Cassidy was tainted by the Abramoff scandal – after Abramoff was fired from Greenberg Traurig, he was recruited by Hartley to be a Cassidy consultant. Todd Boulanger also has Abramoff ties. The former “Team Abramoff” lobbyist worked with the disgraced former lobbyist at the three lobbying firms that employed him: Preston Gates, Greenberg Traurig and Cassidy.
To throw light on the revolving doors between government and lobbying, Burns’ proposed reform bill would require lobbyists to disclose whether they had previously worked for the federal government.
Therefore, Public Citizen calls upon Burns to identify those lobbyists contributing to Burns at tonight’s fundraiser who are former members of Congress, congressional staff or executive branch officials.
Limit the Amount of Money Raised From Lobbyists
Tonight’s fundraiser highlights a major shortcoming of the McCain-Burns bill: It is primarily a disclosure bill.
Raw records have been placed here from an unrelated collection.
Relaxed point defects in SSeBe2 (I-42d)

Each is one defect in a periodic cell, named by the atoms that it adds and removes. Nearby atoms may have rearranged, and its site needn't be the most stable one. Unless it was free, the lattice is the bulk crystal's, which may come from another functional.

P in place of one S atom (Be32PS15Se16, charge +3), loosely relaxed in r2SCAN:
64
Lattice="-10.0327 0 0 0 -10.0327 0 -5.0164 -5.0164 10.0196" pbc="T T T"
Se -7.544 -2.492 0.04
Se -2.444 -2.492 0
P -0.749 -9.615 0.733
Be -3.991 -8.652 1.136
Be -1.278 -6.225 1.082
Be -6.128 -6.245 1.232
Be -8.891 -3.8 1.248
Be -3.821 -3.787 1.244
Be -6.135 -1.247 1.225
Be -8.41 -8.59 1.478
Be -1.131 -1.562 1.459
S -10.235 -7.901 2.043
Se -2.543 -9.944 2.35
S -5.024 -7.498 2.512
Se -7.508 -5.031 2.471
Se -2.473 -5.046 2.5
S -5.003 -2.542 2.465
Se -7.44 -10.086 2.567
S -9.965 -2.616 2.626
Be -3.866 -11.591 3.842
Be -8.75 -11.393 3.817
Be -11.311 -8.736 3.771
Be -6.197 -8.682 3.776
Be -3.743 -6.356 3.752
Be -11.284 -3.747 3.793
Be -6.251 -3.676 3.755
Be -8.43 -6.08 4.067
Se -10.03 -10.021 4.978
Se -4.927 -10.049 4.978
S -12.501 -7.529 4.981
S -7.455 -7.537 5.043
Se -10.006 -5.05 5.034
Se -5.002 -5.016 5
S -12.537 -2.546 5.009
S -7.48 -2.517 5.022
Be -11.396 -11.271 6.231
Be -3.609 -8.799 6.235
Be -6.332 -11.312 6.281
Be -8.693 -8.761 6.254
Be -11.318 -6.32 6.252
Be -6.309 -6.223 6.295
Be -3.702 -3.783 6.275
Be -8.661 -3.735 6.281
Se -10.053 -12.517 7.45
S -12.529 -10.032 7.514
S -7.504 -9.997 7.463
Se -10.011 -7.534 7.536
Se -4.997 -7.532 7.497
S -12.498 -5.022 7.472
S -7.518 -5.001 7.54
Se -5.025 -12.58 7.585
Be -13.481 -6.464 8.463
Be -8.883 -11.069 8.644
Be -11.239 -13.893 8.71
Be -13.799 -11.185 8.745
Be -6.246 -8.881 8.743
Be -6.486 -13.739 8.82
Be -11.298 -8.853 8.765
Be -8.763 -6.166 8.762
Se -7.742 -12.361 9.922
Se -12.478 -12.534 9.96
S -10.048 -9.974 9.998
S -5.009 -10.037 9.996
S -10.036 -5.013 9.983

P in place of one S atom (Be32PS15Se16, charge +2, atomic moments summing to 1.9 μB), loosely relaxed in r2SCAN:
64
Lattice="-10.0327 0 0 0 -10.0327 0 -5.0164 -5.0164 10.0196" pbc="T T T"
Se -2.485 -7.531 0.004
P -9.965 -0.028 0.021
Be -3.861 -8.777 1.237
Be -1.15 -6.251 1.244
Be -8.871 -3.756 1.241
Be -6.165 -1.241 1.234
Be -8.82 -8.684 1.347
Be -6.159 -6.251 1.265
Be -3.855 -3.765 1.264
Be -1.22 -1.299 1.347
Se -7.529 -10.043 2.5
Se -2.521 -10 2.519
S -10.041 -7.487 2.527
S -5.013 -7.518 2.492
Se -7.521 -5.002 2.494
Se -2.506 -5.007 2.494
S -10.023 -2.506 2.513
S -5.012 -2.494 2.495
Be -3.757 -6.356 3.748
Be -8.781 -11.375 3.775
Be -3.761 -11.394 3.76
Be -11.273 -8.677 3.773
Be -6.254 -8.661 3.757
Be -8.756 -6.339 3.763
Be -11.292 -3.677 3.758
Be -6.262 -3.664 3.752
S -12.533 -12.529 5.002
S -7.516 -12.535 5.004
Se -10.028 -10.022 5.015
Se -5.011 -10.015 5.003
S -7.524 -7.522 5
S -2.508 -7.513 5.008
Se -10.028 -5.002 5.004
Se -5.009 -5.007 4.995
Be -6.37 -11.282 6.25
Be -3.639 -8.783 6.247
Be -11.351 -6.28 6.239
Be -6.353 -6.263 6.231
Be -3.655 -3.767 6.233
Be -8.688 -3.746 6.244
Be -11.371 -11.278 6.258
Be -8.679 -8.774 6.258
Se -10.026 -12.533 7.51
Se -4.985 -12.541 7.505
S -12.537 -10.025 7.515
S -7.512 -10.03 7.512
Se -10.027 -7.52 7.514
Se -5.03 -7.528 7.489
S -12.51 -4.999 7.481
S -7.53 -5.025 7.489
Be -6.358 -13.807 8.648
Be -8.775 -11.186 8.749
Be -11.276 -8.866 8.747
Be -13.734 -6.209 8.652
Be -11.268 -13.887 8.757
Be -13.791 -11.176 8.767
Be -6.253 -8.878 8.762
Be -8.784 -6.169 8.758
S -10.029 -15.041 10.011
Se -12.539 -12.535 10.003
S -15.043 -10.024 10.016
S -10.027 -10.023 10.006
Se -12.553 -7.498 10.018
Se -7.508 -7.502 10

P in place of one S atom (Be64PS31Se32, charge -1), relaxed in r2SCAN:
128
Lattice="0 -10.0327 -10.0196 -10.0327 0 -10.0196 10.0327 0 -10.0196" pbc="T T T"
Be -1.256 -8.688 -26.318
S 2.508 -7.524 -25.045
Be -3.674 -8.776 -23.8
Be 1.343 -8.781 -23.802
Be -1.349 -6.268 -23.8
S -2.509 -10.031 -22.542
Se -0.002 -7.524 -22.544
Se 5.016 -7.525 -22.541
S 2.507 -5.018 -22.541
Be -6.286 -8.869 -21.294
Be -1.254 -8.867 -21.294
Be 3.767 -8.872 -21.291
Be -3.766 -6.177 -21.297
Be 1.252 -6.176 -21.29
Be -1.256 -3.838 -21.294
S -5.019 -10.031 -20.037
Se -7.512 -7.514 -20.034
Se -2.51 -7.524 -20.041
Se 2.509 -7.524 -20.036
S 0 -5.014 -20.037
S 5.016 -5.016 -20.035
Se -2.521 -2.52 -20.033
P -0.001 0.001 -20.034
Be -8.896 -8.797 -18.809
Be -3.857 -8.78 -18.789
Be 1.165 -8.777 -18.787
Be 6.196 -8.777 -18.787
Be -6.181 -6.274 -18.8
Be -1.161 -6.268 -18.79
Be 3.856 -6.269 -18.784
Be -3.852 -3.759 -18.799
Be 1.163 -3.745 -18.787
Be -1.137 -1.236 -18.81
Se -7.513 -10.028 -17.524
Se 2.509 -10.031 -17.534
S -10.03 -7.51 -17.516
S -5.015 -7.524 -17.532
S 0.001 -7.525 -17.532
S 5.015 -7.524 -17.532
Se -2.507 -5.017 -17.535
Se 2.511 -5.016 -17.532
Se 7.523 -5.017 -17.532
S -0.005 -2.522 -17.517
S 5.016 -2.509 -17.531
Se -2.519 -0.005 -17.524
Be -6.273 -8.699 -16.285
Be -1.253 -8.69 -16.278
Be 3.763 -8.684 -16.28
Be -8.788 -6.363 -16.283
Be -3.759 -6.363 -16.286
Be 1.259 -6.358 -16.283
Be 6.271 -6.362 -16.284
Be -6.274 -3.67 -16.284
Be -1.245 -3.67 -16.282
Be 3.762 -3.67 -16.283
Be -3.76 -1.333 -16.286
Be 1.257 -1.345 -16.3
Se 5.016 -10.03 -15.029
S -2.508 -7.523 -15.028
S 2.508 -7.523 -15.028
S 7.523 -7.524 -15.027
Se -5.017 -5.017 -15.028
Se 0.003 -5.017 -15.028
Se 5.016 -5.017 -15.03
Se 10.029 -5.017 -15.028
S -2.509 -2.508 -15.025
S 2.509 -2.507 -15.027
Se 0 -0.001 -15.031
Se 5.017 -0.003 -15.029
Be -3.67 -8.79 -13.778
Be 1.346 -8.777 -13.763
Be -6.363 -6.273 -13.774
Be -1.333 -6.273 -13.774
Be 3.671 -6.269 -13.779
Be -8.7 -3.761 -13.775
Be -3.67 -3.76 -13.775
Be 1.349 -3.765 -13.782
Be 6.362 -3.764 -13.78
Be -1.343 -1.252 -13.781
Be 3.674 -1.257 -13.779
Be -6.363 -1.242 -13.777
S -2.523 -10.03 -12.538
Se -0.003 -7.513 -12.533
Se 5.016 -7.522 -12.526
S -2.509 -5.014 -12.522
S 2.509 -5.015 -12.524
S 7.523 -5.017 -12.524
Se -10.029 -2.519 -12.533
Se -5.015 -2.507 -12.521
Se 0.003 -2.508 -12.524
Se 5.018 -2.51 -12.526
S 2.507 -0.001 -12.523
Be -1.231 -8.899 -11.253
Be -3.759 -6.182 -11.259
Be 1.256 -6.195 -11.273
Be -6.273 -3.851 -11.26
Be -1.251 -3.857 -11.272
Be 3.766 -3.855 -11.279
Be -3.767 -1.161 -11.27
Be 1.255 -1.165 -11.273
Be 6.286 -1.164 -11.273
Be -8.802 -1.134 -11.251
Se -2.517 -7.515 -10.023
S -0.001 -5.017 -10.017
S 5.016 -5.016 -10.02
Se -7.516 -2.519 -10.023
Se -2.51 -2.51 -10.017
Se 2.509 -2.51 -10.021
S 0 0.001 -10.018
S 5.018 0 -10.018
Be -1.163 -6.288 -8.768
Be -3.856 -3.765 -8.763
Be 1.161 -3.765 -8.769
Be -6.196 -1.256 -8.768
Be -1.165 -1.256 -8.769
Be 3.857 -1.254 -8.771
Se 2.508 -5.015 -7.515
S -0.002 -2.507 -7.512
S 5.013 -2.508 -7.512
Se -2.508 -0.002 -7.514
Be -1.258 -3.674 -6.262
Be -3.763 -1.349 -6.262
Be 1.254 -1.342 -6.26
S -2.508 -2.509 -5.009
S 2.508 -2.508 -5.009
Se 0 -0.001 -5.007
Be -1.346 -1.256 -3.742
S 2.521 -0.002 -2.518

P in place of one S atom (Be64PS31Se32, charge +1), relaxed in r2SCAN:
128
Lattice="0 -10.0327 -10.0196 -10.0327 0 -10.0196 10.0327 0 -10.0196" pbc="T T T"
Be -1.237 -8.665 -26.263
Se 0.001 -10.03 -25.035
Be -3.664 -8.785 -23.794
Be 1.352 -8.77 -23.79
Be -1.338 -6.266 -23.791
S 2.506 -10.032 -22.541
Se -5.015 -7.526 -22.544
Se 0 -7.525 -22.541
S -2.507 -5.012 -22.536
Be -6.256 -8.895 -21.305
Be -1.251 -8.872 -21.292
Be 3.754 -8.858 -21.302
Be -3.754 -6.188 -21.293
Be 1.264 -6.184 -21.303
Be -1.217 -3.869 -21.313
S 5.009 -10.024 -20.044
Se -2.507 -7.526 -20.039
Se 2.508 -7.523 -20.038
S 0.007 -5.022 -20.043
Be -3.85 -8.783 -18.79
Be 1.163 -8.78 -18.794
Be 6.155 -8.755 -18.814
Be -6.182 -6.278 -18.753
Be -1.155 -6.281 -18.799
Be 3.851 -6.267 -18.795
Be -3.864 -3.778 -18.768
Be 1.182 -3.778 -18.813
Be -8.911 -8.8 -18.668
Be -1.336 -1.43 -18.561
Se 2.511 -10.031 -17.539
Se 7.531 -9.989 -17.536
S -5.016 -7.529 -17.533
S 0 -7.526 -17.537
S 5.015 -7.519 -17.535
S 10.023 -7.496 -17.5
Se -2.5 -5.015 -17.542
Se 2.505 -5.017 -17.533
Se 7.518 -5.015 -17.532
S 0.028 -2.521 -17.516
S 5.011 -2.509 -17.529
Se 2.522 -0.005 -17.51
Be -6.268 -8.686 -16.268
Be -1.255 -8.691 -16.29
Be 3.762 -8.689 -16.294
Be -3.769 -6.362 -16.283
Be 1.256 -6.372 -16.292
Be 6.27 -6.358 -16.281
Be -8.777 -6.347 -16.262
Be -6.269 -3.676 -16.286
Be -1.269 -3.699 -16.253
Be 3.76 -3.672 -16.281
Be -3.772 -1.36 -16.27
Be 1.267 -1.33 -16.246
Se 5.03 -10.03 -15.043
S -7.524 -7.518 -15.027
S -2.513 -7.523 -15.038
S 2.512 -7.525 -15.033
S 7.521 -7.517 -15.017
Se -5.014 -5.014 -15.039
Se 0.007 -5.035 -15.016
Se 5.013 -5.017 -15.024
S -2.506 -2.506 -15.031
S 2.507 -2.514 -15.016
S 7.52 -2.511 -15.03
Se 5.009 -0.004 -15.033
Be -3.699 -8.772 -13.8
Be 1.355 -8.796 -13.799
Be -6.364 -6.266 -13.779
Be -1.384 -6.273 -13.779
Be 3.671 -6.274 -13.776
Be -8.682 -3.769 -13.793
Be -3.679 -3.766 -13.777
Be 1.341 -3.762 -13.765
Be 6.363 -3.762 -13.777
Be -6.343 -1.277 -13.801
Be -1.344 -1.252 -13.767
Be 3.67 -1.248 -13.773
S -2.545 -10.03 -12.564
Se -5.022 -7.516 -12.532
Se 0.013 -7.526 -12.529
S -7.522 -5.012 -12.531
S -2.513 -5.013 -12.524
S 2.507 -5.024 -12.514
Se -5.012 -2.51 -12.529
Se -0.001 -2.508 -12.522
Se 5.015 -2.511 -12.517
S -2.509 -0.002 -12.52
Be -1.37 -8.858 -11.298
Be -3.788 -6.161 -11.277
Be 1.239 -6.172 -11.263
Be -6.27 -3.857 -11.277
Be -1.257 -3.85 -11.272
Be 3.755 -3.848 -11.269
Be -8.752 -1.189 -11.314
Be -3.76 -1.168 -11.272
Be 1.252 -1.159 -11.271
Be 6.248 -1.134 -11.289
P 0.129 -9.829 -10.209
Se 7.563 -2.476 -10.054
Se 2.484 -7.563 -10.039
Se -2.539 -7.491 -10.027
S -5.025 -5.006 -10.019
S -0.005 -5.016 -10.015
S 5.013 -5.022 -10.024
Se -7.517 -2.513 -10.028
Se -2.511 -2.511 -10.019
Se 2.507 -2.508 -10.02
S -5.017 -0.005 -10.018
S -0.002 -0.001 -10.018
Be -1.172 -6.264 -8.767
Be -3.858 -3.759 -8.768
Be 1.16 -3.758 -8.769
Be -6.18 -1.261 -8.773
Be -1.165 -1.256 -8.771
Be 3.845 -1.248 -8.778
Se 2.508 -5.018 -7.519
S -0.002 -2.509 -7.516
S 5.027 -2.502 -7.527
Se -2.51 -0.001 -7.516
Be -1.257 -3.67 -6.266
Be -3.763 -1.345 -6.266
Be 1.256 -1.347 -6.274
Se -0.004 -5.012 -5.009
S 2.514 -2.511 -5.024
Se 0.001 -0.003 -5.016
Be -1.347 -1.255 -3.771
Se 0.006 -2.518 -2.532
S 2.543 -0.005 -2.545

P in place of one S atom (Be64PS31Se32, atomic moments summing to 0.6 μB), relaxed in r2SCAN:
128
Lattice="0 -10.0327 -10.0196 -10.0327 0 -10.0196 10.0327 0 -10.0196" pbc="T T T"
S -0.016 -7.518 -27.529
Be -1.261 -8.681 -26.276
S -2.514 -7.518 -25.033
Be -3.675 -8.781 -23.793
Be 1.348 -8.778 -23.796
Be -1.344 -6.266 -23.79
S 2.509 -10.032 -22.541
Se -5.019 -7.524 -22.537
Se 0.003 -7.524 -22.543
S -2.507 -5.011 -22.535
Be -6.277 -8.888 -21.302
Be -1.252 -8.87 -21.294
Be 3.766 -8.866 -21.296
Be -3.76 -6.182 -21.293
Be 1.258 -6.177 -21.295
Be -1.234 -3.844 -21.301
S 5.02 -10.027 -20.04
Se -2.507 -7.525 -20.04
Se 2.51 -7.523 -20.04
S 0.006 -5.012 -20.039
Be -3.854 -8.783 -18.795
Be 1.165 -8.777 -18.791
Be 6.183 -8.764 -18.797
Be -6.192 -6.283 -18.785
Be -1.158 -6.269 -18.795
Be 3.856 -6.269 -18.79
Be -3.839 -3.751 -18.784
Be 1.176 -3.756 -18.795
Be -8.896 -8.81 -18.685
Be -1.137 -1.225 -18.686
Se 2.512 -10.032 -17.54
Se 7.517 -10.014 -17.514
S -5.023 -7.529 -17.541
S 0.001 -7.523 -17.537
S 5.016 -7.521 -17.532
Se -2.503 -5.01 -17.541
Se 2.513 -5.015 -17.534
Se 7.523 -5.019 -17.534
S 0.017 -2.514 -17.51
S 5.016 -2.511 -17.532
Se 2.518 -0.019 -17.514
Be -6.267 -8.691 -16.277
Be -1.254 -8.689 -16.289
Be 3.763 -8.686 -16.286
Be -8.78 -6.358 -16.275
Be -3.763 -6.36 -16.294
Be 1.258 -6.36 -16.288
Be 6.27 -6.36 -16.281
Be -6.268 -3.674 -16.292
Be -1.251 -3.675 -16.274
Be 3.764 -3.673 -16.279
Be 1.264 -1.352 -16.257
Be -3.764 -1.342 -16.278
Se 5.02 -10.031 -15.034
S -7.523 -7.524 -15.03
S -2.512 -7.521 -15.042
S 2.51 -7.521 -15.033
Se -5.016 -5.017 -15.041
Se 0.003 -5.015 -15.031
Se 5.017 -5.018 -15.024
Se 10.03 -5.019 -15.031
S -2.508 -2.508 -15.03
S 2.515 -2.514 -15.013
Se 0 -0.001 -15.019
Se 5.013 -0.003 -15.033
Be -3.679 -8.777 -13.795
Be 1.346 -8.781 -13.785
Be -6.359 -6.269 -13.78
Be -1.349 -6.266 -13.79
Be 3.67 -6.272 -13.776
Be -8.682 -3.768 -13.792
Be -3.672 -3.764 -13.782
Be 1.344 -3.768 -13.772
Be 6.364 -3.762 -13.778
Be -6.353 -1.257 -13.794
Be -1.346 -1.256 -13.774
Be 3.676 -1.252 -13.772
S -2.529 -10.028 -12.558
Se -0.006 -7.51 -12.551
Se -5.017 -7.523 -12.531
S -7.522 -5.018 -12.53
S -2.511 -5.015 -12.53
S 2.507 -5.022 -12.515
Se -5.013 -2.51 -12.531
Se 0 -2.509 -12.523
Se 5.021 -2.509 -12.518
S -2.509 -0.001 -12.521
Be -1.279 -8.86 -11.306
Be -3.767 -6.174 -11.273
Be 1.236 -6.19 -11.279
Be -6.264 -3.859 -11.274
Be -1.256 -3.856 -11.277
Be 3.762 -3.852 -11.274
Be -8.753 -1.174 -11.306
Be -3.764 -1.168 -11.275
Be 1.254 -1.163 -11.273
Be 6.278 -1.145 -11.282
P 0.002 -10.031 -10.122
Se 2.465 -7.57 -10.026
Se -2.523 -7.511 -10.033
S -5.016 -5.016 -10.02
S -0.005 -5.021 -10.019
S 5.017 -5.016 -10.019
Se -7.51 -2.523 -10.033
Se -2.51 -2.512 -10.021
Se 2.508 -2.51 -10.02
Se 7.569 -2.464 -10.026
S -5.02 -0.005 -10.02
S 0 0 -10.019
Be -1.174 -6.279 -8.777
Be -3.855 -3.765 -8.769
Be 1.159 -3.765 -8.774
Be -6.182 -1.269 -8.778
Be -1.164 -1.257 -8.773
Be 3.856 -1.251 -8.776
Se 2.506 -5.023 -7.522
S -0.001 -2.51 -7.518
S 5.023 -2.504 -7.522
Se -2.51 -0.001 -7.52
Be -1.256 -3.674 -6.268
Be -3.761 -1.347 -6.267
Be 1.256 -1.345 -6.271
S -2.509 -2.511 -5.013
S 2.513 -2.511 -5.023
Se 0 -0.001 -5.017
Be -1.345 -1.253 -3.764
Se 0.008 -2.524 -2.532
S 2.529 -0.005 -2.538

Knowing that a lobbyist has handed a fat check to a lawmaker is useful, but it doesn’t change the fact that the lobbyist expects something in return.
Burns has a long history of using lobbyists and lobbying firms, such as Cassidy, to raise money for his campaigns. For example, he has raised more money from lobbyists since 2001 ($183,608), than from any other industry, according to the Center for Responsive Politics (CRP).
Lobbyists provide candidates with funds not only through direct contributions, but more importantly by organizing events like tonight’s fundraiser to which they invite their impressive list of clients and by bundling contributions from their clients and colleagues.
This week, Public Citizen and six other national reform groups called for reforms that would break the nexus between lobbyists, lawmakers and campaign cash that typifies the influence-peddling system in Washington by ending the role of lobbyists and lobbying firms in raising funds for candidates.
Therefore, Public Citizen calls upon Burns to adopt the recommendations made by seven national reform organizations that would cap at $200 per election the amount of money candidates could receive from lobbyists and lobbying firm PACs, and prohibit lobbyists from organizing fundraising events, such as the Cassidy event, and from bundling campaign contributions from their clients and colleagues. Until such recommendations are made law, we urge Burns to abide by them if his opponents agree to do the same.
Remove Lobbyists from Controlling the Candidate’s Purse Strings
Lobbyists fill a number of top positions in Burns’ fundraising operation:
- Current campaign chairman, Mark Baker, is a lobbyist for Anderson & Baker. The firm’s clients include two of Burns’ top 10 campaign contributors since 2001: Bresnan Communications (ranked No. 5, according to CRP, at $22,650) and Precision Lift (ranked No. 6 at $17,900).
- Campaign finance and fundraising co-chairman, John Etchart, is a lobbyist for the Gallatin Group.
- The former treasurer of his leadership PAC, Barbara Bonfiglio, was a lobbyist for Williams & Jensen.
If real reform is to be achieved in Congress, intimate connections such as these between lobbyists and a candidate’s fundraising operation must be eliminated.
Therefore, Public Citizen calls upon Burns to remove lobbyists from senior leadership positions in his campaign fundraising operation.
“Lobbyist fundraising is bad enough, but allowing lobbyists to control an officeholder’s purse strings is nothing short of a scandal waiting to happen,” said Frank Clemente, director of Public Citizen’s Congress Watch division.